For the rooster update, in Equations (7) and (9), a parallel update strategy is used where both equations simultaneously exist; however, the vast majority of roosters update their positions according to Equation (7) to improve the solution accuracy of the algorithm. A small number of roosters are updated according to Equation (9) to ensure the diversity of solutions and improve the possibility of jumping out of the local optimal solution. Moreover, each rooster is not updated in a fixed way, and the update method is selected from among the two with a certain probability. In this paper, the probability of Equation (7) is 30%, and the probability of Equation (9) is 70%:

(13)$\left\{\begin{array}{cc}{x}_i^j(t+1)=x_i^j\left(t\right)+Randn(0,{\sigma }^2)\cdot (\omega \cdot x_{gbest}^j(t)-x_i^j(t\left)\right)\hfill & 30\%\hfill \\ x_i^j(t+1)=x_i^j\left(t\right)\cdot (1+Randn(0,{\sigma }^2\left)\right)\otimes Levy\left(\lambda \right)\hfill & 70\%\hfill \end{array}\right.$

2.1.2. Dynamic Constrained Hen-Following Goal Mechanism

Hens constitute the majority of the swarm. Led by the rooster, the hens perform a local search near the rooster and, thus, the merit of the rooster determines the merit of the hen’s search space. In the original algorithm, the rooster followed by the hen is randomly selected from the whole rooster swarm, and although this approach can improve the diversity of solutions, it limits solution accuracy. Thus, a dynamic constraint is proposed for the roosters, which is given to the high-quality roosters by randomly selecting them from all the roosters, while an inferior rooster is added to the high-quality roosters to ensure the diversity of solutions. As the number of followed roosters gradually decreases, the number of follower hens per rooster gradually increases, which in turn improves the search accuracy in the region around the current rooster. Figure 2 shows the concept of the constraint strategy for hen-following roosters.
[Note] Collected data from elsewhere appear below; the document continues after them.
Relaxed structures: HfZr3O8

One point defect at a time was put into HfZr3O8: O vacancy (site 3 of 6); O vacancy (site 4 of 6). The perfect cell has 24 atoms. Its lattice was held, and the atoms relaxed.

HfZr3O8 (Amm2), relaxed in RPBE (SIESTA):
{"group": "Amm2", "cell": {"a": 3.646, "b": 7.282, "c": 10.677}, "sites": [["Hf", "2b", 0.5, 0, 0.4992], ["O", "2a", 0, 0, 0.1547], ["O", "2a", 0, 0, 0.406], ["O", "2a", 0, 0, 0.6545], ["O", "2a", 0, 0, 0.9047], ["O", "4e", 0.5, 0.2476, 0.3454], ["O", "4e", 0.5, 0.249, 0.5947], ["Zr", "2b", 0.5, 0, 0.0006], ["Zr", "4d", 0, 0.2499, 0.7501]]}

A neutral O vacancy (site 3 of 6) in HfZr3O8 (Amm2), 24-atom cell, relaxed in r2SCAN (VASP):
23
Lattice="0 7.1833 0 7.1874 0 0 -3.5937 3.5916 -5.2131" pbc="T T T"
Hf -1.752 7.183 -5.177
Hf 1.752 7.183 -5.177
O 0 3.592 -4.178
O 3.594 3.592 -4.17
O 3.594 7.183 -4.211
O -1.777 5.484 -3.649
O 1.777 5.484 -3.649
O -1.777 8.883 -3.649
O 1.777 8.883 -3.649
Zr 0 1.809 -2.596
Zr 0 5.374 -2.596
Zr 3.594 5.399 -2.618
Zr 3.594 8.968 -2.618
O 0 3.592 -1.579
O 0 7.183 -1.61
O 3.594 7.183 -1.571
O 3.594 3.592 -1.537
O 1.812 1.804 -1.022
O 5.376 1.804 -1.022
O 1.812 5.38 -1.022
O 5.376 5.38 -1.022
Zr 1.81 7.183 -0.03
Zr 5.377 7.183 -0.03

A neutral O vacancy (site 3 of 6) in HfZr3O8 (Amm2), 24-atom cell, relaxed in PBEsol (Quantum ESPRESSO):
23
Lattice="0 7.1585 0 7.1602 0 0 -3.5801 3.5792 -5.1692" pbc="T T T"
Hf -1.744 7.158 -5.136
Hf 1.744 7.158 -5.136
O 0 3.579 -4.121
O 3.58 3.579 -4.123
O 3.58 7.158 -4.136
O -1.769 5.456 -3.635
O 1.769 5.456 -3.635
O -1.769 8.861 -3.635
O 1.769 8.861 -3.635
Zr 0 1.804 -2.572
Zr 0 5.354 -2.572
Zr 3.58 5.385 -2.596
Zr 3.58 8.932 -2.596
O 0 7.158 -1.59
O 0 3.579 -1.533
O 3.58 3.579 -1.505
O 3.58 7.158 -1.534
O 1.806 1.789 -1.037
O 5.355 1.789 -1.037
O 1.806 5.369 -1.037
O 5.355 5.369 -1.037
Zr 1.806 7.158 -0.027
Zr 5.355 7.158 -0.027

A neutral O vacancy (site 3 of 6) in HfZr3O8 (Amm2), 24-atom cell, relaxed in RPBE (SIESTA):
23
Lattice="0 7.282 0 7.2923 0 0 -3.6461 3.641 -5.3383" pbc="T T T"
Hf -1.773 7.282 -5.295
Hf 1.773 7.282 -5.295
O 0 3.641 -4.325
O 3.646 3.641 -4.31
O 3.646 7.282 -4.345
O -1.804 5.567 -3.698
O 1.804 5.567 -3.698
O -1.804 8.997 -3.698
O 1.804 8.997 -3.698
Zr 0 1.827 -2.664
Zr 0 5.455 -2.664
Zr 3.646 5.476 -2.682
Zr 3.646 9.088 -2.682
O 0 3.641 -1.673
O 0 7.282 -1.684
O 3.646 7.282 -1.651
O 3.646 3.641 -1.617
O 1.841 1.823 -1.011
O 5.451 1.823 -1.011
O 1.841 5.459 -1.011
O 5.451 5.459 -1.011
Zr 1.837 7.282 -0.033
Zr 5.455 7.282 -0.033

A neutral O vacancy (site 4 of 6) in HfZr3O8 (Amm2), 24-atom cell, relaxed in r2SCAN (VASP):
23
Lattice="0 7.1833 0 7.1874 0 0 -3.5937 3.5916 -5.2131" pbc="T T T"
Hf -1.828 7.183 -5.184
Hf 1.828 7.183 -5.184
O 0 7.183 -4.279
O 0 3.592 -4.159
O 3.594 3.592 -4.166
O 3.594 7.183 -4.2
O -1.786 5.395 -3.643
O 1.786 5.395 -3.643
O -1.786 8.971 -3.643
O 1.786 8.971 -3.643
Zr 0 1.816 -2.634
Zr 3.594 1.86 -2.575
Zr 3.594 5.324 -2.575
Zr 0 5.367 -2.634
O 0 3.592 -1.554
O 0 7.183 -1.582
O 3.594 7.183 -1.557
O 1.88 1.84 -1.028
O 5.308 1.84 -1.028
O 1.88 5.343 -1.028
O 5.308 5.343 -1.028
Zr 1.823 7.183 -0.023
Zr 5.365 7.183 -0.023

A neutral O vacancy (site 4 of 6) in HfZr3O8 (Amm2), 24-atom cell, relaxed in RPBE (SIESTA):
23
Lattice="0 7.282 0 7.2923 0 0 -3.6461 3.641 -5.3383" pbc="T T T"
Hf -1.843 7.282 -5.318
Hf 1.843 7.282 -5.318
O 0 7.282 -4.391
O 0 3.641 -4.305
O 3.646 3.641 -4.305
O 3.646 7.282 -4.342
O -1.813 5.464 -3.69
O 1.813 5.464 -3.69
O -1.813 9.1 -3.69
O 1.813 9.1 -3.69
Zr 0 5.445 -2.7
Zr 0 9.119 -2.7
Zr 3.646 1.874 -2.639
Zr 3.646 5.408 -2.639
O 0 7.282 -1.654
O 0 3.641 -1.639
O 3.646 7.282 -1.638
O 1.916 1.856 -1.021
O 5.376 1.856 -1.021
O 1.916 5.426 -1.021
O 5.376 5.426 -1.021
Zr 1.848 7.282 -0.022
Zr 5.445 7.282 -0.022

The constraint mechanism for hens following the roosters should have the following characteristics:

• (1). The total number of roosters is constant, and the number of roosters followed by hens as they transition from following all roosters to following high-quality roosters drops;

• (2). In the early iterations, the number of followed roosters should be quickly reduced to determine the approximate range of the optimal solution;

• (3). In the late iterations, the variation is kept constant or reduced to achieve a precise search and improve the accuracy of the solution;

• (4). There is always a worst rooster among good roosters, which improves the diversity of solutions and helps to avoid falling into local optima.

Based on the above analysis, the constraint equation for hens following the rooster is as follows:

(14)$RNum=\left\{\begin{array}{c}floor(\frac{rNum}{10}\times 10^{\frac{1}{1+2\times t/T}})+1\hfill \\ A bad cock\hfill \end{array}\right.$

The curve for the change in the number of constrained roosters is shown in Figure 3, where the maximum number of iterations $T=100$, and the total number of roosters $rNum=20$. It can be seen that the number of constrained roosters abruptly decreases in the first 500 iterations and changes relatively little in the last 500 iterations. The above requirements are met.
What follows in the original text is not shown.